Question

Here is a question from my Homework (Intro to College Algebra):

"Show that \(\left( \mathbb Z_{2^n} \right)^*\) is not cyclic for any \(n \ge 3\) (this is the multiplicative group consisting of the nonzero elements of \(\mathbb Z_{2^n}\)). [Hint: cyclic groups have unique subgroups of any order dividing the order of the group.]"

Note: \(\mathbb Z_{2^n} = \{0, 1, 2, \ldots, 2^n-1\}\)

PLEASE DON'T POST THE SOLUTION. I am quite frankly a bit confused with the problem itself.
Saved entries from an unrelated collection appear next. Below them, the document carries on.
O 5.173 7.933 12.843
O 1.435 11.143 12.826
O 8.835 4.693 12.864
O 3.232 2.226 13.311
O -0.514 5.402 13.308
O 8.613 8.581 13.31
O 4.895 11.763 13.31
H 8.345 2.07 13.435
H 0.652 3.73 13.729
H 9.72 6.871 13.738
H 6.036 10.076 13.737
H 4.445 0.599 13.769
H 10.112 3.371 13.788
H 6.381 6.561 13.835
H 1.051 0.362 13.862
C 9.11 3.79 13.933
H 2.62 9.802 13.883
C 0.054 0.794 13.969
C 5.447 7.11 13.973
C 1.675 10.342 13.979
C 4.254 1.618 14.108
H 5.182 2.194 14.065
O 8.144 2.788 14.051
C 0.474 4.741 14.099
H 1.416 5.296 14.092
H 4.633 6.4 14.147
C 9.588 7.894 14.095
H 10.551 8.411 14.066
H 0.863 9.626 14.136
C 5.881 11.094 14.098
H 6.833 11.632 14.076
H 10.126 12.684 14.103
H 0.037 1.441 14.846
H 9.069 4.382 14.846
H 5.542 7.763 14.841
H 1.732 11.009 14.838
H 3.895 1.597 15.137
H 0.098 4.693 15.121
H 9.226 7.873 15.124
H 5.515 11.066 15.125

A slab (C8H32O65Si32), relaxed in r2SCAN+rVV10 with the first 40 atoms held:
137
Lattice="12.8567 0 0 -2.0524 12.6918 0 0 0 27" pbc="T T F"
H 7.08 2.814 5
H 3.353 5.987 5
H -0.375 9.16 5
H 8.755 12.333 5
H 1.73 0.184 5.474
H 10.859 3.357 5.474
H 7.132 6.53 5.474
H 3.405 9.703 5.474
O 5.86 1.102 6.332
O 2.133 4.275 6.332
O 11.262 7.448 6.332
O 7.535 10.621 6.332
Si 6.589 2.542 6.355
Si 2.862 5.715 6.355
Si -0.866 8.888 6.355
Si 8.264 12.061 6.355
Si 2.254 0.294 6.843
O 9.267 0.518 6.773
Si 11.383 3.467 6.843
O 5.539 3.691 6.773
Si 7.656 6.64 6.843
O 1.812 6.864 6.773
Si 3.929 9.813 6.843
O 10.941 10.037 6.773
O 0 2.816 6.898
O 9.129 5.989 6.898
O 5.402 9.162 6.898
O 1.675 12.335 6.898
Si 5.232 0.017 7.345
O 2.383 1.84 7.29
Si 1.505 3.19 7.345
O 11.512 5.013 7.29
Si 10.634 6.363 7.345
O 7.785 8.186 7.29
Si 6.907 9.536 7.345
O 4.058 11.358 7.29
O 7.806 2.577 7.414
O 4.078 5.75 7.414
O 0.351 8.923 7.414
O 9.48 12.096 7.414
Si 9.105 1.719 7.846
Si 5.376 4.891 7.842
Si 1.649 8.064 7.844
Si 10.78 11.238 7.843
O 10.407 2.675 7.865
O 6.679 5.847 7.865
O 2.952 9.02 7.865
O -0.775 12.194 7.865
O 5.255 0.66 8.825
O 1.535 3.83 8.829
O 10.673 7.004 8.827
O 6.929 10.15 8.846
O 8.916 1.124 9.333
O 5.178 4.277 9.32
O 1.448 7.462 9.326
O 10.59 10.636 9.327
Si 4.692 0.413 10.316
O 0.196 2.163 10.318
Si 0.969 3.583 10.319
O 9.32 5.332 10.297
Si 10.099 6.747 10.31
Si 6.362 9.918 10.341
O 1.878 11.68 10.325
O 5.575 8.509 10.366
O 3.666 1.587 10.725
O -0.054 4.761 10.723
O 9.079 7.931 10.708
Si 9.525 1.304 10.821
Si 5.793 4.455 10.802
Si 2.061 7.635 10.811
Si -1.651 10.818 10.81
O 5.363 11.113 10.75
O 10.99 0.635 10.924
O 7.259 3.788 10.901
O 3.522 6.956 10.904
O -0.187 10.15 10.917
O 9.67 2.866 11.213
O 5.943 6.02 11.176
O 2.22 9.196 11.196
O -1.511 12.377 11.2
Si 12.509 1.029 11.326
Si 8.77 4.204 11.31
Si 5.031 7.344 11.341
Si 1.332 10.54 11.327
O 5.916 0.468 11.366
O 2.181 3.623 11.386
O 11.301 6.783 11.387
O 7.575 9.932 11.418
Si 3.482 2.773 11.815
O 4.8 3.719 11.841
Si -0.246 5.943 11.815
O 1.061 6.902 11.844
Si 8.905 9.11 11.801
O 10.205 10.071 11.837
Si 5.158 12.314 11.822
O 8.53 0.563 11.852
O -0.23 1.615 12.83
O 8.857 4.829 12.802
O 1.44 11.117 12.836
O 5.105 7.863 12.874
O 3.205 2.225 13.308
O -0.522 5.396 13.309
O 8.691 8.526 13.306
O 4.847 11.804 13.319
H 4.393 0.564 13.715
H 0.667 3.742 13.734
H 6.029 6.191 13.654
H 9.94 6.913 13.729
H 2.741 9.835 13.831
H 0.991 0.281 13.854
H 5.909 10.117 13.905
C 0.045 0.813 13.975
H 8.222 3.262 14.027
H 9.981 3.555 13.994
C 8.998 4.031 13.975
C 5.558 7.117 14.009
H 10.673 8.522 13.958
C 1.774 10.322 13.971
C 4.196 1.567 14.098
H 5.129 2.136 14.109
C 0.474 4.75 14.103
H 1.408 5.319 14.097
C 9.759 7.934 14.065
H 6.785 11.662 14.081
H 12.097 0.093 14.151
H 7.202 8.084 14.219
H 1.008 9.564 14.158
C 5.811 11.171 14.161
H 4.693 6.888 14.635
H 0.119 1.48 14.834
H 8.9 4.691 14.837
O 6.422 7.88 14.769
H 1.834 10.988 14.832
H 3.811 1.498 15.115
H 0.096 4.698 15.124
H 9.45 7.932 15.11
H 5.457 11.25 15.189

A slab (C8H32O65Si32, net moment 2 μB), relaxed in r2SCAN+rVV10 with the first 40 atoms held:
137
Lattice="12.8567 0 0 -2.0524 12.6918 0 0 0 27" pbc="T T F"
H 7.08 2.81 5
H 3.35 5.99 5
H -0.38 9.16 5
H 8.76 12.33 5
H 1.73 0.18 5.47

Instead, I would like clarification as to why this group would be cyclic for \(n < 3\)... it doesn't make sense

Answer 1

that i can answer i think
if \(n=1\) you get \(\mathbb{Z}_2\) which is clearly cyclic

Answer 2

and if \(n=2\) you get \(\mathbb{Z}_4\) also cyclic

Answer 3

actually now that i think about it, what exactly is \(\mathbb{Z_n}^*\) ?

Answer 4

oh nvm i see it is multiplicative group of non zero elements of \(\mathbb{Z}_n\)
so \(\mathbb{Z_2}^*=\{1\}\)

Answer 5

now i have a question
how is \(\{1,2,3\} \) the non zero elements of \(\mathbb{Z}_4\) a group under multiplication? what is the inverse of 2?

Answer 6

I have no idea haha...that's why the problem is confusing me... it seems blatantly obvious that \((\mathbb Z_{2^n})^*\) even for any \(n\) wouldn't be cyclic anyway...